From the Editor's Desk (April 2012)
With our temperatures now well above zero, we head for the official end of the Finnish winter on 1st May (the ‘Vappu’ holiday). As reported last month, the annual bird migration is well under way. Arriving too, are UNU-WIDER’s many visitors on our PhD internship and visiting scholar programmes, including this year researchers from India, South Africa, Ghana, the USA, and many other countries. They find a welcoming nest at UNU-WIDER for the spring and summer months.
Living in the calm and safety of Helsinki should not lead us to forget the violence and conflict that are still to be found in Africa and elsewhere in the fragile states of the developing world. This month’s Angle begins with the tragedy of the continuing sexual violence against women in the Democratic Republic of the Congo (DRC). Joelle Malokele Nanivazo, herself a DRC national, sets out the issues and discusses how to move forward. Joelle, a research fellow at UNU-WIDER, is leading our new programme of work on gender equality and aid under the ReCom programme, supported by Danida and Sida. This is one of the five themes of ReCom, and one that we at UNU-WIDER attach a great deal of importance to, given the urgent need to accelerate progress on women’s livelihoods and empowerment.
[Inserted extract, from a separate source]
Simulation summary

TaNbP<sub>2</sub> (space group Pmm2) was studied in PBEsol, where its longest P bond length in the first coordination shell equals 2.522 angstrom.
As measured, unstrained YTaO4 (C2/c) has a band gap of 5.0 eV (transmittance). M'-type YTaO<sub>4</sub> (under biaxial strain of +0.8% in the (001) plane) was studied in GLLB-SC, where its theoretical minimum direct energy gap equals 6.991 eV.
Within HSE06@PBE, a 2D slab of SnPtSe<sub>4</sub> (both in-plane lattice constants changed by +1%) is found to have a VBM depth below vacuum of 6.01 eV.
NbCr<sub>3</sub>C<sub>4</sub> (space group Pmmm) (fixed VCr<sub>3</sub>C<sub>4</sub> cell) was studied in r2SCAN, where its net magnetic moment μ equals 0.69 Bohr magnetons per atom.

Also in this month’s Angle is Danielle Resnick on Africa’s current democratic trajectory. Danielle, a UNU-WIDER research fellow, compares and discusses recent political events in Mali, Malawi, and Senegal. Danielle will be presenting on the Governance & Fragility theme of ReCom, in Stockholm on 10 May, 2012. Danielle will also be giving a presentation at the Overseas Development Institute in London on 17 May, 2012 (further details will be given on our website in due course).
Angle continues on the democratization theme with three reports on recent work: the politics of redistribution in Latin America under the continent’s transitions from authoritarianism to democracy over the last two decades (from our project on Latin America’s new development models, led for us by Giovanni Andrea Cornia); Zambia’s democratization experience and the role of foreign aid (under ReCom); and the impact of development assistance on Africa’s democratic transitions (also under ReCom). You will see many more of these research reports under RESEARCHAngle section appearing over the course of the year. With more than 1,200 working papers published during the last ten years, and 40 since the start of 2012, RESEARCHAngles should help you keep on top of our latest research findings.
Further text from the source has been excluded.